Methods of proving Theorems : 
To prove a theorem of the form ∀x ( P(x) –> Q(x) ), our goal is to show that P(c) –> Q(c) is true, where c is an arbitrary element of the domain, and then apply a universal generalization.

1. Direct Proof Method –
Let,  ∀x ( P(x) –> Q(x) ), D be the domain. We start choosing an arbitrary member say a ∈ D. Then, for that a ,we can show that,
P(a) –> Q(a) is true .
P(a) is true.
Then, by Modus Ponens, Q(a) is true.  
Then, by rule of universal generalization (u , G), it follows that , ∀x ( P(x) –> Q(x) ) is true.

Examples – 

1. Give a direct proof of the theorem “If n is an odd integer, then n² is odd.”
   Solution – 
   Note that this theorem states that ∀n (P(n) –> Q(n)) , where P(n) is ” n is an odd integer” and Q(n) is “n² is odd.” By the definition of an odd integer, it follows that n=2k+1, where k is some integer. We want to show that n2 is odd. We can square both sides of the equation n=2k+1 to obtain a new equation that expresses n² . When we do this, we find that n² =(2k+1)² =4k²+4k+1 = 2(2k² + 2k) + 1. By the definition of an odd integer, we can conclude that n2 is an odd integer (it is one more than twice an integer ). Consequently, we have proved that if n is an odd integer, then n² is an odd integer.
2. Give direct proof that if m and n are both perfect squares, then nm is also a perfect square.
   Solution – 
   Assume that m and n are odd integers. Then, by definition, m = 2k + 1 for some integer k and n = 2l + 1 for some integer l. Again, note that we have used different integers k and l in the definitions of m and n. We will now use this to show that mn is also an odd integer.
   mn = (2k + 1)(2l + 1) by our definitions of m and n
   = 4kl + 2k + 2l + 1 by expanding the brackets
   = 2(2kl + k + l) + 1, since 2 is a common factor.
   Hence, we have shown that mn has the form of an odd integer, since 2kl + k + l is an integer.
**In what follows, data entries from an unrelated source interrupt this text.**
Computed values

PBE gives HfSi2O6 [C222] a mean electron effective mass of 0.59 electron masses.
PBEsol gives MgZnO2 [P3m1] (-1.5% uniaxial strain along [0001]) a volume of 11.8 Å³ per atom.
PBE predicts that GaSb2 [Pa-3] (remark: doubtful) has a density of states within about 0.4 eV of the Fermi level of 0.608 states/eV per atom.
PET-OMat-S (machine-learned potential) gives ordered Zr0.5Hf0.5Si0.5Ge0.5 [Pmmm] a volume of 18.6 Å³ per atom.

Simulation summary

With r2SCAN+rVV10 on rev-vdW-DF2 geometries, we obtain for an ordered monolayer of the sulfonic acid C4H10O3S (R-SO3H → RSO3* + ½ H2, R = butyl) on pristine Cu(111) (remark: not checked against measurements; a small difference, which magnifies errors) an energy change per molecule added on taking the packing density from 3.64 to 4.55 per nm² (negative if energy is released) of -1.8 eV and an energy change per molecule added on taking the packing density from 4.55 to 5.21 per nm² (negative if energy is released) of -1.3 eV.
With r2SCAN+rVV10, we obtain for an inhibitor layer of hexafluoroacetylacetone (enol) (bound by Hhfac + OH* → C5HO2F6* + H2O) on amorphous HfO2 with 6.7 OH/nm² (slab cell with a surface area of 1.19 nm²) (remark: this method missed its lab check on layers' densities and losses; one patch of a glass that a learned potential made) a differential adsorption reaction energy per molecule, 0 → 0.8 molecules/nm² (negative = exothermic) of -0.91 eV, a differential adsorption reaction energy per molecule, 0.8 → 1.7 molecules/nm² (negative = exothermic) of -0.94 eV, a differential adsorption reaction energy per molecule, 1.7 → 2.5 molecules/nm² (negative = exothermic) of -0.77 eV and a differential adsorption reaction energy per molecule, 2.5 → 3.3 molecules/nm² (negative = exothermic) of 0.26 eV.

When Mn4SbAs3 (P-6m2) is calculated with r²SCAN with spin-orbit coupling in second variation, the μ_orb of the most magnetic atom (r2SCAN) is 0.021 μ_B.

2. Indirect Proof Method –  
Consider the implication p –> q . It is equivalent to ~q –> ~p.  
In order to show p –> q is true, you can show that ~q –> ~p. It is called indirect proof or Proof by Contraposition.

Example –

1. Prove that if n is an integer and 3n+2 is odd, then n is odd.
   Solution – 
   The first step in a proof by contraposition is to assume that the conclusion of the conditional statement  “If 3n+2 is odd, then n is odd.” is false; namely, assume that n is even. Then, by the definition of  an even integer, n=2k for some integer k. Substituting 2k for n, we find that 3n+2 = 3(2k) + 2 = 6k + 2 = 2(3k+1). This tells us that 3n+2 is even (because it is a multiple of 2), and therefore not odd. This is a negation of the hypothesis of the theorem. Because the negation of the conditional statement implies that the hypothesis is false, the original conditional statement is true. Our proof by contraposition succeeded; we have proved the theorem “If 3n+2 is odd, then n is odd.”
2. Prove that if n = ab, where a and b are positive integers, then a≤√n or b≤√n .
   Solution – 
   Assume b > √n and a > √n.
   ab > (√n) . (√n) = n
   So, n ≠ ab.
   By contraposition, if n=ab, then a≤√n or b≤√n .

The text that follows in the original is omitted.